Does the passage on alert template variables agree with each of these statements? Reply yes or no for each, and quote the exact words that decide it.
1. Using a variable outside its listed kinds raises a KeyError.
2. When only template_consecutive is set, template_single falls back to it.
3. The template for project-level pipeline errors is template_no_data.

** Quoted passage follows **

All variables are always substitutable in every alert kind — the “Available in” column marks where a value is meaningful, not where the placeholder is valid. Using a variable outside its listed kinds renders a neutral fallback rather than raising a KeyError.

Format-spec safety: if a template uses {value:.2f} (or any numeric format spec) on a no-data or error alert where there’s no real value, detectkit falls back to the kind-appropriate default template instead of crashing. Still cleaner to write kind-appropriate templates from the start.

  • template_single - Used when the alert has consecutive_count ≤ 1 (i.e. consecutive_anomalies: 1 configs)
  • template_consecutive - Used for streaks (consecutive_count > 1)
  • template_single and template_consecutive fall back to each other when only one is set
  • template_recovery - Used for recovery notifications
  • template_no_data - Used for no-data alerts
  • error_alerting.template - Used for project-level pipeline errors (in detectkit_project.yml)

** End of Quoted passage **
** Available data follows **

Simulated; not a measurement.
{"film": "amorphous In–Zn oxide (In:Zn = 5:1)", "defect": "an oxygen vacancy", "method": "Plane-wave PAW DFT in our DFT code, at the one k-point (¼, ¼, ¼) and at the film's own fixed lattice. r²SCAN found the structures, with the middle of a smooth cutoff at 330 eV in the searches and then at 540 eV. HSE06, DD-PBE0 and HISS are single points at those structures, at 510 eV. DD-PBE0 has 1/ε∞ = 0.244 of exact exchange, by the film's calculated ε∞, and HISS is a double range-separated hybrid. An even number of electrons was relaxed without spin, and then tested for a lower magnetic state in r²SCAN, but in the hybrids only at saddles with a narrow gap. \"HSE06, relaxed\" is no single point, but has each structure converged again in HSE06. At each charge DFT relaxed starting structures about the site, and for a full shell that stayed there a learned potential proposed more. The lowest form at the site was taken, which needn't be the lowest in the cell. Where hops were searched, it then settled, step by step, into any lower minimum that it reaches, with its electrons kept, over less than 0.2 eV or before any hop, and values are for the settled form unless they say otherwise. A vacancy lies at that O site of the perfect film which is left over when all O are matched to those by the least movement, so it can move while trapped electrons stay on some of the same metals. An ionised one often settles at another site, and its main level then includes that move. Annealing, which wasn't done, would let an ionised one find lower sites and the glass close up further about it, and so raise its levels. A formation energy has the Fermi level at the conduction edge, counts O from ½O₂ and H from ½H₂ at rest, and has Kumagai and Oba's correction for a charge's images. A level (q/q′) is the Fermi level at which those charges tie. Levels are counted from the same method's conduction edge in the perfect cell, with its atoms at rest, so a negative one is in the gap and a positive one in the band. A hop moves an O or H by over 1.5 Å to another site, or changes what an H is bonded to. It keeps any trapped electrons all the way, and in r²SCAN has a barrier back of at least 0.15 eV. Its barrier is r²SCAN's highest saddle over the start, with no zero-point energy or correction for images. Where it has several, another may be higher in a hybrid or with its zero-point energy, and so slower. Its end may fall further. A single hop may be undone, so these aren't the activation energies of diffusion. Rates are from harmonic transition-state theory with quantum modes, times Skodje and Truhlar's tunnelling factor for a parabolic barrier. A prefactor is the rate over exp(−barrier/kT), so it includes the zero-point energy, which the barrier leaves out. Every method's rate has r²SCAN's prefactor, in which any other mode within 15 cm⁻¹ of zero counts as 15. A site that has no such form, as one that traps nothing, has no value. A hop is a site's lowest of its sort in r²SCAN, even where the defect would sooner ionise. A site has no value where none of that sort was converged, so those that have one needn't be typical. Nor has it one in a method in which the hop is shallow, with a filled level at its start or saddle over the conduction edge or within 0.3 eV of it. Two sites that lead to one form count once. Each quantity is over the sites that have it in all the methods shown, and a method that lacks over a fifth of its sites isn't shown. Sites are grouped by the metals about the vacant site, the hydroxyl's O or the hydride, and for a level about the O that was taken out.", "film's_making": "The film is modelled by 7 cubic, periodic and stoichiometric cells of 174 atoms, with no surface and no hydrogen of their own. A learned potential cooled each from a melt, at 30 K/ps from 1,900 to 700 K, at no pressure. Most compositions were cooled more slowly, but those like this one then tend to crystallise. 1 more of this film's cells was dropped for beginning to crystallise. r²SCAN relaxed the cells to zero pressure, though a cube keeps a shear stress of about 1 GPa, and aged them: it put a vacancy (neutral, and +2) or a proton at each O, or a hydride beside each metal atom, relaxed, undid that and relaxed again, and kept any form that was over 0.04 eV lower with no O–O or metal–metal bond. A wider search can still find lower ones. A sputtered or ALD film isn't made so, and its structure may differ.", "known_errors": {"levels": "At 34 sites r²SCAN's search was repeated with twice the effort and another seed. Of their 60 forms, 49 kept their energy within 0.05 eV. Seven came out lower, by up to 0.4 eV (about 30% of r²SCAN's gap), and four higher, by up to 0.75. Where a search of the whole cell converged a vacancy, H⁺ or H⁻ at the same site, that was over 0.05 eV lower in 45 of about 520 comparisons, and by up to 0.9. Forms in five compositions were relaxed again in cells eight times as large, in r²SCAN at the lower cutoff and with no new search. Some bare vacancies then gave their electrons to the band, and fell by 0.4 to 1.5 eV (30% of r²SCAN's gap or more), so the small cell can hold forms that a film wouldn't. They were all three neutral ones whose filled level lay within 0.3 eV of the conduction edge, three of 13 from there to 0.7, and seven of eight at +1 within 0.6, but none of 14 deeper forms. With electrons kept at the defect, 39 levels moved by 0.05 eV (root mean square; 4% of that gap), and 81 formation energies by 0.06, but 20 others, in which more than five atoms move over 0.5 Å, by 0.18 (15%). At the same structures, 16 r²SCAN levels differed in VASP by 0.04 eV, and 40 formation energies by 0.07 (root mean squares; 3 and 5% of the gap). From each method's conduction edge, 29 levels lay on average 0.57 eV higher in r²SCAN than in the RPA with G₀W₀'s edge, and 0.40 higher in HSE06 (19 and 14% of G₀W₀'s gap). DD-PBE0's and HISS's differed from the RPA's by 2 and 5% of it (root mean squares), though their gaps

** End of Available data **

### Solution to this problem:
1. No: "Using a variable outside its listed kinds renders a neutral fallback rather than raising a KeyError."
2. Yes: "template_single and template_consecutive fall back to each other when only one is set"
3. No: "error_alerting.template - Used for project-level pipeline errors"